Super Tax Sparks Demand for Investment Bonds

Wealthy Australians are turning to investment bonds as a way to sidestep the financial hit from Labor's proposed $3 million superannuation tax.

Wealthy Australians are turning to investment bonds as a way to sidestep the financial hit from Labor's proposed $3 million superannuation tax, aiming to preserve returns while avoiding policy volatility - but the trade-off could be higher fees and lower tax efficiency for those on low incomes.


With the government planning to apply a higher tax rate to super balances above $3 million, investors are eyeing alternatives that provide stability and flexibility. Investment bonds, once overshadowed by superannuation - are regaining popularity because of their consistent rules and moderate tax advantages. These bonds act as containers for various assets, including shares and property investments and are being catapulted back into favour as confidence in superannuation wavers.


In fact, one major provider reported a 57% surge in money flowing into investment bonds following the super tax announcement, reflecting renewed interest. Investment bonds cap internal tax on earnings at 30% and in many cases, effective tax drops closer to 15%, thanks to strategies involving franking credits. Unlike super, these bonds offer full access to funds at any time and capital gains after ten years are tax-free, appealing to investors who value flexibility.

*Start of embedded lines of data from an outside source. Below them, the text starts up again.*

Relaxed structures from a DFT study of Ag on Si's site in SiC (P63mc); 4H polytype, hexagonal (h) Si site, neutral

They can include metastable forms, forms that only their symmetry keeps from distorting, and reference structures, such as a clean host or a free molecule. Many lattices were held, and may come from another functional.

A supercell with the defect (1 Ag, 36 C and 35 Si atoms, net moment 3 μB), relaxed in r2SCAN:
72
Lattice="9.228 0 0 4.614 7.9917 0 0 0 10.0714" pbc="T T T"
Si 4.614 2.665 0
Si 3.078 5.326 0
Si 6.151 5.326 0
Si 9.228 5.327 0.004
Si 7.69 7.991 0.004
Si 10.766 7.991 0.004
C 1.732 2.775 1.802
C 7.497 2.775 1.802
C 4.614 7.767 1.802
C 4.614 2.663 1.887
C 3.076 5.327 1.887
C 6.153 5.327 1.887
C 9.229 5.329 1.892
C 7.692 7.99 1.892
C 10.764 7.99 1.892
Si 3.093 1.771 2.524
Si 6.136 1.771 2.523
Ag 9.228 1.775 2.524
Si 4.614 4.439 2.517
Si 7.686 4.456 2.524
Si 10.771 4.455 2.523
Si 6.164 7.09 2.523
Si 9.228 7.103 2.522
Si 12.292 7.091 2.524
C 3.077 1.775 4.414
C 6.152 1.775 4.414
C 4.614 4.439 4.411
C 7.69 4.439 4.414
C 10.767 4.439 4.414
C 6.152 7.103 4.414
C 9.228 7.103 4.415
C 12.304 7.103 4.414
C 9.228 1.775 4.663
Si 3.076 -0.001 5.039
Si 6.153 -0.001 5.039
Si 4.615 2.663 5.033
Si 3.076 5.327 5.033
Si 6.152 5.327 5.033
Si 9.228 5.326 5.039
Si 1.558 2.674 5.065
Si 7.671 2.674 5.065
Si 4.614 7.968 5.065
C 1.551 2.67 6.95
C 4.614 2.661 6.916
C 7.678 2.67 6.949
C 3.075 5.328 6.916
C 6.154 5.328 6.916
C 9.228 5.328 6.925
C 4.615 7.976 6.95
C 7.691 7.99 6.925
C 10.766 7.99 6.925
Si 1.541 0.885 7.558
Si 4.614 0.888 7.555
Si 7.687 0.885 7.558
Si 3.089 3.558 7.552
Si 6.14 3.558 7.552
Si 9.229 3.555 7.558
Si 4.614 6.201 7.552
Si 7.69 6.214 7.555
Si 10.767 6.214 7.555
C 1.541 0.886 9.448
C 4.614 0.888 9.449
C 7.688 0.886 9.448
C 3.092 3.56 9.429
C 6.136 3.56 9.429
C 9.229 3.553 9.448
C 4.615 6.196 9.429
C 7.69 6.214 9.449
C 10.767 6.215 9.449
Si 1.552 2.67 10.041
Si 7.677 2.671 10.041
Si 4.614 7.975 10.041

A supercell with the defect (1 Ag, 128 C and 127 Si atoms, net moment 3 μB), relaxed in r2SCAN:
256
Lattice="12.304 0 0 6.152 10.6556 0 0 0 20.1428" pbc="T T T"
Si 3.074 0 0
Si 6.151 0 0
Si 9.227 -0.001 0
Si 12.303 5.326 0
Si 10.765 7.991 0
Si 13.841 7.99 0
C 1.742 2.781 1.801
C 10.562 2.78 1.801
C 6.151 10.421 1.801
C 4.637 2.667 1.884
C 7.668 2.667 1.884
C 3.09 5.347 1.884
C 6.153 5.328 1.884
C 9.216 5.346 1.885
C 12.303 5.329 1.89
C 4.606 7.972 1.884
C 7.7 7.972 1.885
C 10.766 7.991 1.889
C 13.84 7.991 1.889
C 9.229 10.653 1.89
C 12.303 10.654 1.889
C 15.376 10.653 1.89
Si 3.105 1.774 2.523
Si 6.153 1.773 2.521
Si 9.201 1.772 2.524
Ag 12.306 1.777 2.516
Si 4.618 4.443 2.517
Si 7.689 4.444 2.517
Si 10.751 4.466 2.521
Si 13.855 4.466 2.523
Si 6.154 7.102 2.517
Si 9.228 7.104 2.518
Si 12.304 7.106 2.52
Si 15.379 7.106 2.521
Si 7.705 9.742 2.521
Si 16.902 9.746 2.523
Si 10.768 9.766 2.52
Si 13.839 9.766 2.52
C 3.081 1.779 4.416
C 6.154 1.776 4.415
C 9.226 1.779 4.416
C 4.617 4.442 4.413
C 7.691 4.442 4.413
C 10.764 4.443 4.415
C 13.847 4.444 4.416
C 6.154 7.105 4.413
C 9.23 7.105 4.414
C 12.306 7.105 4.414
C 15.381 7.106 4.415
C 7.692 9.765 4.415
C 10.767 9.769 4.414
C 13.843 9.769 4.414
C 16.919 9.766 4.416
C 12.306 1.778 4.66
Si 3.076 0.001 5.039
Si 6.152 0 5.039
Si 9.229 0.001 5.039
Si 4.617 2.666 5.04
Si 7.688 2.666 5.039
Si 3.079 5.33 5.04
Si 6.153 5.329 5.037
Si 9.226 5.33 5.039
Si 12.304 5.327 5.038
Si 4.615 7.989 5.039
Si 7.691 7.989 5.039
Si 10.766 7.992 5.038
Si 13.842 7.992 5.038
Si 1.559 2.676 5.066
Si 10.746 2.676 5.065
Si 6.153 10.633 5.065
C 3.076 0 6.926
C 6.152 0 6.926
C 9.228 0 6.927
C 4.616 2.665 6.928
C 7.689 2.665 6.928
C 3.078 5.329 6.928
C 6.152 5.328 6.926
C 9.226 5.329 6.928
C 12.304 5.327 6.926
C 4.614 7.99 6.928
C 7.69 7.99 6.928
C 10.766 7.992 6.925
C 13.842 7.992 6.926
C 1.551 2.672 6.954
C 10.753 2.671 6.954
C 6.152 10.641 6.954
Si 1.539 0.886 7.564
Si 4.613 0.888 7.557
Si 7.689 0.888 7.557
Si 10.764 0.886 7.564
Si 3.084 3.556 7.57
Si 6.151 3.551 7.558
Si 9.219 3.556 7.569
Si 12.303 3.553 7.564
Si 4.613 6.215 7.558
Si 7.689 6.215 7.558
Si 10.765 6.215 7.557
Si 13.842 6.215 7.557
Si 6.151 8.869 7.569
Si 9.227 8.878 7.557
Si 12.303 8.879 7.556
Si 15.379 8.878 7.557
C 4.612 0.887 9.45
C 7.688 0.887 9.45
C 10.764 6.214 9.45
C 13.84 6.214 9.45
C 9.226 8.878 9.45
C 12.302 8.878 9.449
C 15.378 8.878 9.45
C 1.537 0.886 9.456
C 10.763 0.886 9.456
C 3.078 3.552 9.459
C 6.15 3.55 9.451
C 9.222 3.553 9.458
C 12.302 3.551 9.455
C 4.612 6.214 9.451
C 7.688 6.214 9.451
C 6.15 8.873 9.458
Si 1.538 2.664 10.076
Si 4.615 2.663 10.076
Si 7.687 2.663 10.076
Si 10.764 2.664 10.076
Si 3.076 5.328 10.076
Si 6.151 5.327 10.073
Si 9.226 5.329 10.076
Si 12.303 5.328 10.074
Si 4.612 7.989 10.076
Si 7.69 7.989 10.076
Si 10.765 7.991 10.072
Si 13.841 7.991 10.072
Si 6.151 10.653 10.076
Si 9.228 10.654 10.074
Si 12.303 10.654 10.072
Si 15.378 10.654 10.074
C 0 0 11.961
C 3.077 -0.001 11.96
C 6.152 -0.001 11.959
C 9.227 -0.001 11.96
C 1.538 2.664 11.961
C 4.615 2.663 11.961
C 7.689 2.663 11.961
C 10.766 2.664 11.961
C 3.076 5.329 11.961
C 6.152 5.328 11.959
C 9.228 5.329 11.961
C 12.304 5.329 11.96
C 4.613 7.991 11.961
C 7.691 7.991 11.961
C 10.766 7.992 11.959
C 13.841 7.992 11.959
Si 3.077 1.776 12.59
Si 6.153 1.775 12.59
Si 9.229 1.776 12.59
Si 12.305 1.777 12.59
Si 4.615 4.441 12.589
Si 7.691 4.441 12.589
Si 10.767 4.441 12.59
Si 13.842 4.441 12.59
Si 6.153 7.104 12.589
Si 9.23 7.105 12.59
Si 12.305 7.105 12.59
Si 15.379 7.105 12.59
Si 7.691 9.768 12.59
Si 10.767 9.768 12.59
Si 13.842 9.768 12.59
Si 16.918 9.768 12.59
C 3.078 1.777 14.482
C 6.154 1.776 14.48
C 9.23 1.777 14.482
C 12.306 1.778 14.482
C 4.616 4.442 14.481
C 7.692 4.442 14.481
C 10.769 4.442 14.482
C 13.844 4.442 14.482
C 6.154 7.106 14.481
C 9.232 7.107 14.48
C 12.306 7.106 14.483
C 15.38 7.107 14.48
C 7.693 9.77 14.482
C 10.769 9.769 14.483
C 13.844 9.769 14.483
C 16.92 9.77 14.482
Si 0.001 0.001 15.104
Si 3.078 0.001 15.105
Si 6.153 0.001 15.107
Si 9.228 0.001 15.105
Si 1.539 2.665 15.104
Si 4.617 2.664 15.102
Si 7.69 2.664 15.102
Si 10.767 2.665 15.104
Si 3.077 5.331 15.102
Si 6.153 5.329 15.104
Si 9.23 5.331 15.102
Si 12.305 5.329 15.105
Si 4.613 7.992 15.102
Si 7.693 7.992 15.102
Si 10.767 7.993 15.107
Si 13.843 7.993 15.107
C 3.077 0 16.992
C 6.152 0 16.994
C 9.227 0 16.992
C 1.54 2.665 16.99
C 4.618 2.662 16.986
C 7.688 2.662 16.986
C 10.765 2.665 16.99
C 6.153 5.328 16.989
C 9.229 5.332 16.986
C 12.304 5.329 16.992
C 15.38 5.332 16.986
C 7.694 7.99 16.986
C 10.767 7.992 16.994
C 13.842 7.992 16.994
C 16.915 7.991 16.986
C 6.152 10.654 16.99
Si 1.539 0.887 17.619
Si 4.614 0.888 17.623
Si 7.689 0.888 17.623
Si 10.764 0.887 17.618
Si 3.083 3.556 17.608
Si 6.152 3.552 17.619
Si 9.221 3.556 17.609
Si 12.304 3.553 17.619
Si 4.614 6.215 17.619
Si 7.69 6.215 17.62
Si 10.765 6.215 17.623
Si 13.842 6.215 17.623
Si 6.152 8.872 17.609
Si 9.227 8.879 17.623
Si 12.303 8.879 17.626
Si 15.379 8.879 17.623
C 1.537 0.886 19.512
C 4.612 0.887 19.518
C 7.688 0.887 19.518
C 10.762 0.885 19.512
C 3.091 3.56 19.49
C 6.15 3.551 19.512
C 9.21 3.56 19.491
C 12.302 3.551 19.513
C 4.613 6.214 19.512
C 7.688 6.214 19.513
C 10.764 6.214 19.518
C 13.84 6.214 19.518
C 6.15 8.859 19.492
C 9.226 8.878 19.518
C 12.302 8.878 19.52
C 15.378 8.878 19.518
Si 1.552 2.672 20.109
Si 4.617 2.665 20.137
Si 7.686 2.665 20.137
Si 10.751 2.67 20.109
Si 3.079 5.329 20.137
Si 6.152 5.327 20.138
Si 9.224 5.329 20.139
Si 4.613 7.987 20.137
Si 7.689 7.987 20.139
Si 6.151 10.639 20.109

A supercell with the defect (1 Ag, 36 C and 35 Si atoms, net moment 3 μB), relaxed in HSE06 with r2SCAN's correction to the forces for the k-mesh:
72
Lattice="9.2062 0 0 4.6031 7.9728 0 0 0 10.0483" pbc="T T T"
Si 4.6 2.658 0
Si 3.067 5.312 0
Si 6.132 5.312 -0.001
Si 9.203 5.313 0.003
Si 7.668 7.971 0.003
Si 10.737 7.971 0.003
C 1.728 2.768 1.798
C 7.479 2.768 1.798
C 4.602 7.75 1.798
C 4.603 2.657 1.883
C 3.069 5.315 1.883
C 6.138 5.314 1.883
C 9.206 5.317 1.887
C 7.674 7.971 1.887
C 10.738 7.971 1.887
Si 3.089 1.768 2.519
Si 6.122 1.768 2.518
Ag 9.209 1.773 2.516
Si 4.606 4.431 2.511
Si 7.67 4.449 2.519
Si 10.747 4.449 2.518
Si 6.153 7.076 2.518
Si 9.208 7.088 2.516
Si 12.264 7.076 2.519
C 3.075 1.777 4.404
C 6.143 1.778 4.404
C 4.609 4.435 4.4
C 7.678 4.436 4.404
C 10.747 4.436 4.404
C 6.144 7.093 4.404
C 9.212 7.093 4.404
C 12.281 7.093 4.404
C 9.212 1.778 4.651
Si 3.071 0.003 5.027
Si 6.141 0.003 5.027
Si 4.606 2.661 5.021
Si 3.072 5.318 5.021
Si 6.14 5.319 5.021
Si 9.209 5.318 5.027
Si 1.559 2.673 5.053
Si 7.653 2.673 5.053
Si 4.606 7.952 5.053
C 3.07 -0.001 6.909
C 6.137 -0.001 6.909
C 1.548 2.665 6.933
C 4.604 2.656 6.899
C 7.66 2.665 6.933
C 6.14 5.316 6.899
C 9.207 5.316 6.909
C 12.274 5.316 6.899
C 4.604 7.958 6.933
Si 1.535 0.882 7.54
Si 4.601 0.885 7.538
Si 7.667 0.882 7.54
Si 3.079 3.548 7.534
Si 6.123 3.548 7.534
Si 9.204 3.545 7.54
Si 4.601 6.184 7.535
Si 7.669 6.198 7.538
Si 10.739 6.198 7.538
C 1.53 0.879 9.425
C 4.597 0.881 9.427
C 7.663 0.879 9.425
C 3.078 3.548 9.406
C 6.115 3.547 9.406
C 9.2 3.541 9.425
C 4.597 6.177 9.406
C 7.665 6.195 9.427
C 10.735 6.195 9.427
Si 1.545 2.663 10.015
Si 7.655 2.663 10.015
Si 4.599 7.955 10.015

A supercell with the defect (1 Ag, 36 C and 35 Si atoms, net moment 3 μB), relaxed in PBEsol with r2SCAN's correction to the forces for the k-mesh:
72
Lattice="9.2371 0 0 4.6185 7.9995 0 0 0 10.0796" pbc="T T T"
Si 4.615 2.666 0.001
Si 3.076 5.33 0.001
Si 6.153 5.33 0.001
Si 9.233 5.331 0.003
Si 7.694 7.997 0.003
Si 10.773 7.997 0.003
C 1.719 2.769 1.809
C 7.518 2.769 1.809
C 4.618 7.792 1.809
C 4.618 2.665 1.889
C 3.079 5.332 1.889
C 6.158 5.332 1.889
C 9.237 5.335 1.892
C 7.7 7.997 1.892
C 10.774 7.997 1.892
Si 3.095 1.773 2.527
Si 6.147 1.773 2.527
Ag 9.24 1.779 2.523
Si 4.621 4.446 2.52
Si 7.698 4.46 2.527
Si 10.781 4.46 2.527
Si 6.172 7.104 2.527
Si 9.24 7.112 2.523
Si 12.307 7.104 2.527
C 3.086 1.784 4.418
C 6.164 1.784 4.418
C 4.625 4.45 4.415
C 7.704 4.451 4.418
C 10.783 4.451 4.418
C 6.165 7.116 4.418
C 9.243 7.117 4.418
C 12.322 7.116 4.418
C 9.243 1.784 4.645
Si 3.082 0.004 5.042
Si 6.161 0.004 5.042
Si 4.622 2.67 5.037
Si 3.082 5.337 5.037
Si 6.161 5.337 5.037
Si 9.24 5.336 5.042
Si 1.561 2.681 5.064
Si 7.683 2.681 5.064
Si 4.622 7.982 5.064
C 4.619 2.664 6.922
C 6.16 5.334 6.922
C 9.238 5.334 6.93
C 12.315 5.334 6.922
C 7.699 7.999 6.93
C 10.776 7.999 6.93
C 1.552 2.673 6.953
C 7.686 2.673 6.953
C 4.619 7.986 6.953
Si 1.541 0.885 7.562
Si 4.617 0.887 7.561
Si 7.693 0.885 7.562
Si 3.089 3.56 7.557
Si 6.144 3.56 7.557
Si 9.235 3.556 7.562
Si 4.617 6.206 7.557
Si 7.695 6.219 7.561
Si 10.775 6.219 7.561
C 3.087 3.559 9.438
C 6.136 3.559 9.438
C 4.612 6.199 9.438
C 1.536 0.882 9.453
C 4.612 0.884 9.457
C 7.688 0.882 9.453
C 9.23 3.553 9.453
C 7.69 6.216 9.457
C 10.77 6.216 9.457
Si 1.546 2.67 10.051
Si 7.684 2.67 10.051
Si 4.615 7.986 10.051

The shift may not suit everyone. Investment bonds often carry management fees around 60 basis points and are generally not recommended for people with marginal tax rates under 30%, who would be better off investing in their own name. Financial planners also caution that some tax advantages of bonds diminish over time compared to the long-term perks of super, particularly in retirement.


Even so, these instruments offer strategic estate planning benefits. They allow investors to bypass probate, designate beneficiaries who can’t be contested and structure conditions like delayed access or restricted use, useful tools when passing on wealth. As trillions are expected to transition between generations over the next decade, bonds offer a legally protected way to direct inheritance.


While super remains a favoured wealth-building tool due to unmatched tax perks, bonds appear to be a rising alternative. Their growing appeal reflects rising discomfort with frequent super reforms and points to a potential pivot in how Australians manage long-term financial planning.